Friday, September 14, 2007

And Now A Special Message From The Decider

Welcome Ladies and Gentlemen to the land where delusions rule and reality is outcast, yes this is Bush's World. Nothing makes sense here and anything the President says goes, even if it truly nuts. The President delivered his speech from the other side (in the White House) to tell us all how great Iraq is going and how we will kick ass. Too bad for him, most of the audience lives in the real world. Fred Kaplan explains down below.

From Slate Magazine:

It is true that Bush is ordering the withdrawal of 5,700 of those troops—one Army brigade and a Marine expeditionary unit—before Christmas, a few months earlier than they need to go home. This is clearly in response to a request by Sen. John Warner, the ranking Republican on the armed services committee. The Republicans need political cover on the war; they need to show they're bringing some troops home soon; they hope that doing so will defuse the war as an election issue. Bush hopes this will be enough to keep them on his side—and limit the support for Democrats' proposals of speedier withdrawals.

But by acceding to this political compromise—and by selling the larger withdrawal as a decision instead of as an inescapable fact of life—Bush undermined his case that the fight for Iraq is the central fight for civilization. If this claim is true, why pull any troops out earlier than necessary?

His showcase example of success was the recent alliance between U.S. troops and Sunni insurgents to join forces against jihadist terrorists in Anbar province (an alliance, by the way, that was formed before the surge). Yet even so, the president said in tonight's speech, "In Anbar, the enemy remains active and deadly." Again, under the president's own assumptions, what's the substantive case for letting any troops leave?

The speech was rife with evasion and fantasy from the outset.


And then of course there was a specific course of action for which the surge was to implement, and not surprisingly the President conveniently forgets:

The rationale for the surge was to improve security in Baghdad and thus give Iraq's national political leaders the "breathing room" to reconcile their differences, pass key legislation, and form a unified government. The recent debates over conflicting charts and statistics—some showing a decline in civilian deaths and sectarian attacks, others showing an increase—are beside the point. The point is whether life in Baghdad has improved enough to allow for political progress on a national level. As Gen. Petraeus and Ambassador Ryan Crocker conceded several times in congressional hearings this week, no such progress has been made.

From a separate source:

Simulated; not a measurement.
{"formula": "Y3Ga8", "space_group": "C2/m", "property": "plasma frequency and Fermi velocity", "method": {"name": "r²SCAN", "program": "The DFT code and BoltzTraP2 26.3.1", "known_error": "In our tests on 28 metals, its plasma frequencies missed the measured ones by 13% in the median and were mostly too high, most of all in the magnets Fe and FeSn, at 1.7 and 2.6 times the measured."}, "notes": ["BoltzTraP2 interpolated the bands from 5772 irreducible k-points. The sums over the Fermi surface are at 300 K, without spin–orbit coupling. The plasma frequency is Drude's, unscreened. All electrons are taken to have one mean free path λ, which isn't calculated. Correlations that make electrons heavier are left out."], "structure": {"cell": {"a": 15.445, "b": 4.123, "c": 7.135, "beta": 105.63}, "sites": [["Y", "2a", 0, 0, 0], ["Y", "4i", 0.1399, 0, 0.5867], ["Ga", "4i", 0.2105, 0, 0.1589], ["Ga", "4i", 0.3473, 0, 0.7121], ["Ga", "4i", 0.36, 0, 0.0817], ["Ga", "4i", 0.4975, 0, 0.6685]], "relaxed_in": "r²SCAN", "starting_structure": "a guess, made by putting other elements into another crystal's structure, and relaxing or resizing it with learned potentials"}, "values": {"plasma_frequency_eV": 3.49, "rms_fermi_velocity_1e5_m_per_s": 6.33, "resistivity_times_mean_free_path_1e-16_ohm_m2": 27.3, "lowest_plasma_frequency_eV": 2.96, "highest_plasma_frequency_eV": 3.81, "resistivity_times_mean_free_path_along_best_axis_1e-16_ohm_m2": 23.7, "resistivity_times_mean_free_path_along_worst_axis_1e-16_ohm_m2": 35.6}, "ground_state": {"method": "r²SCAN", "program": "dft", "energy_above_hull_meV_per_atom": 0, "magnetic_order": "none"}, "notes_on_the_results": {"notes": ["The plasma frequency is 3.81 eV at 17° from the normal to the ab plane, 3.64 along b and 2.96 at 17° from a, with a root mean square of 3.49. On their own k-mesh, these sums have 0.23 states per eV and atom at the Fermi level.", "The resistivity times λ is 23.7 × 10⁻¹⁶ Ω m² at 15° from the normal to the ab plane, 25.4 along b and 35.6 at 15° from a, with a harmonic mean of 27.3."]}, "run_times": {"this_property": ["r²SCAN single point with band energies, 11 runs (11 atoms, 225 k-points): from 9 s (bands at 112 k-points) to 52 s (bands at 2,018 k-points) on 16 vCPUs (AMD EPYC), summing to 5.2 min.", "BoltzTraP2, band interpolation and Boltzmann transport, 4 runs (11 atoms, 5 bands): from 5 s (262 irreducible k-points) to 28 s (2,018 irreducible k-points) on 4 vCPUs (AMD EPYC), summing to 49 s.", "BoltzTraP2, band interpolation and Boltzmann transport (11 atoms, 5 bands, 5,772 irreducible k-points): 2.0 min on 32 vCPUs (AMD EPYC).", "Together these used 2.5 vCPU-hours."]}}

President Bush tonight tried to suggest otherwise. He correctly outlined the premise of the surge strategy: "For Iraqis to bridge sectarian divides, they need to feel safe in their homes and neighborhoods. For lasting reconciliation to take root, Iraqis must feel confident that they do not need sectarian gangs for security. The goal of the surge is to provide that security and help Iraqi forces to maintain it."

But then he said: "As I will explain tonight, our success in meeting these objectives now allows us to begin bringing some of our troops home." (Italics added.) Does he really think, whatever the advances toward these goals, that we have reached "success in meeting these objectives"?

As he himself admitted, those goals haven't yet been achieved in Anbar, much less in Baghdad, much less in national Iraqi politics. He could not evade today's news—that Abdul Sattar Abu Risha, leader of the Sunni tribes' revolt against al-Qaida in Anbar province, has been assassinated.


Yeah, things are just peachy in Iraq. Someone needs to take that crackpipe away from George, is Laura still around?